17th anniversary

17 years ago today, age 24, I landed in Barajas a size 10 with 18% body fat and in good enough shape to go up 20 flights of stairs without having to pause or alter my breathing.  I had to endure a long hard fight until I was able to stay in my home city permanently, but it was a fantastic feeling to finally be home.  I had wanted to make it before I turned 25 and I did.  Shame I didn’t know what would come next.

Looking forward to life in a place where the sun shone through the leaves of acacias onto cobblestone walks between fountains, where the food was brilliant even when it wasn’t very good, where people talked about all manner of things without embarrassment, where people were valued for who they were rather than what they owned and the belief in a right to a minimum wellbeing existed.  I saw things through a rosy veil that persisted through hunger, despite humiliation, derision, marginalisation and envy.

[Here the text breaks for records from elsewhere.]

* rocksalt titanium monocarbide (Fm-3m), Cl_C center, sublattice concentration 1/27: PBEsol (remark: doubtful) substitution energy E_sub 0.4 eV
* alpha-PbO2-type germanium oxide, Pt_Ge center, sublattice concentration 1/16: r2SCAN substitution energy E_sub 3.8 eV
* HfNbNiGe2 (C2/m), Ti substituting for Hf, 1 in 6: HSE06 substitution energy E_sub 0.3 eV
* Cu2ZnSnS4 (I-42m), Zr substituting for Sn, 1 in 4: MACE-MPA-0 (machine-learned potential) substitution energy E_sub -2.7 eV
* Sr3Fe2GaO9 (P-3m1), Ni_Fe center, sublattice concentration 1/6: PBEsol substitution energy E_sub 2.2 eV
* B2 nickel monoaluminide, In_Ni center, sublattice concentration 1/16: MACE-MPA-0 (machine-learned potential) substitution energy E_sub 3.4 eV
* BaSr2Cu (R3m), La substituting for Sr (site 2 of 2), 1 in 14: PBEsol substitution energy E_sub 0.2 eV
* BaSrPdAg (F-43m), Cd_Ag center, sublattice concentration 1/8: PBEsol substitution energy E_sub 0.1 eV
* Sc2S3 (Fddd), Se substituting for S (site 2 of 2), 1 in 24: PET-OMat-S+D3(BJ) (machine-learned potential) substitution energy E_sub 0.6 eV
* B2 CoFe, Cd_Fe center, sublattice concentration 1/16: r2SCAN+rVV10 substitution energy E_sub 1.5 eV
* modified-fluorite ruthenium oxide, W_Ru center, sublattice concentration 1/8: SG4 substitution energy E_sub -2.3 eV
* In6GaP7 (P1), Se_P center (site 2 of 4), sublattice concentration 1/14: PBEsol (remark: doubtful) substitution energy E_sub 0.2 eV
* PtS (P42/mmc), Sc substituting for Pt, 1 in 16: optB88-vdW (remark: doubtful: it includes the strain energy of another functional's geometry) substitution energy E_sub -3.0 eV
* ZrZn3 (P63/mmc), Nb substituting for Zr, 1 in 6: HSE06 (remark: doubtful: it includes the strain energy of another functional's geometry) substitution energy E_sub 1.0 eV
* IrNiCu2Al4 (Cmm2), Pt substituting for Ir, 1 in 4: r2SCAN substitution energy E_sub 0.2 eV
* HfTaNb (P3m1), Zr substituting for Nb, 1 in 9: PET-OMat-S (machine-learned potential) substitution energy E_sub 0.2 eV
* La5Ru3Ga2 (I213), Ge substituting for Ga, 1 in 8: r2SCAN+D3(BJ)-ATM substitution energy E_sub -0.4 eV
* RbRuCl6 (R-3m), O substituting for Cl, 1 in 24: r2SCAN substitution energy E_sub 1.0 eV
* Th3P4-type La3Te4, I_Te center, sublattice concentration 1/16: r2SCAN substitution energy E_sub 0.8 eV
* BeZn3Se4 (P-43m), As substituting for Se, 1 in 16: PBEsol substitution energy E_sub 2.1 eV
* NbMo3S6Se2 (Pm), Sb_Se center (next to 1 Mo and 2 Nb), sublattice concentration 1/4: optB88-vdW (remark: doubtful: it includes the strain energy of another functional's geometry) substitution energy E_sub 1.8 eV
* Ti2InN (P6_3/mmc), Cd_In center, sublattice concentration 1/8: r2SCAN-L (remark: doubtful: it includes the strain energy of another functional's geometry) substitution energy E_sub 0.2 eV
* MgPb2Se3 (P-3m1), Bi_Se center (next to 6 Pb), sublattice concentration 1/12: LDA (remark: doubtful: it includes the strain energy of another functional's geometry) substitution energy E_sub 2.3 eV
* wurtzite zinc(II) selenide (P6_3mc), Re_Zn center, sublattice concentration 1/24: vdW-DF-cx (remark: doubtful: it includes the strain energy of another functional's geometry) substitution energy E_sub 5.2 eV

Since then I’ve had a long list of jobs I hated with passion, a couple that were fun but didn’t pay enough to get by, and periods of unemployment that forced me to leave my precious Madrid for 4,5 years to the day.  While exiled in the UK I worked so hard, so many hours, for so long, that today I don’t recognise myself and some days I can barely walk to the corner without nearly passing out from lack of breath.  I was genuinely very lucky to get a job that allowed me to come back home, but as they say you can never go home.

Our society has evolved: to the point now the haves pretend the have-nots don’t have any right to have, where arguments have become so polarised that we might as well have gone back in time a century as moved forward at all, where social support is being eroded in an overt attempt to protect the wealth of a removed group of individuals, and people live in tents in the parks waiting for the masses of drunks to meander home so they can manage to sleep.

Apparently the only thing that keeps our society together anymore is sport, given the vast majority of citizens feel wholly disenfranchised.  Of course, they don’t seem to take an interest in events until it’s too late and they certainly aren’t voting – so not sure how they don’t curl up in shame rather than complain…

Me, I’m lucky.  I strolled with the dog, had lunch by the lake, watched tv and did the laundry.  Who knows what may happen next but as anniversaries go this was certainly not the worst.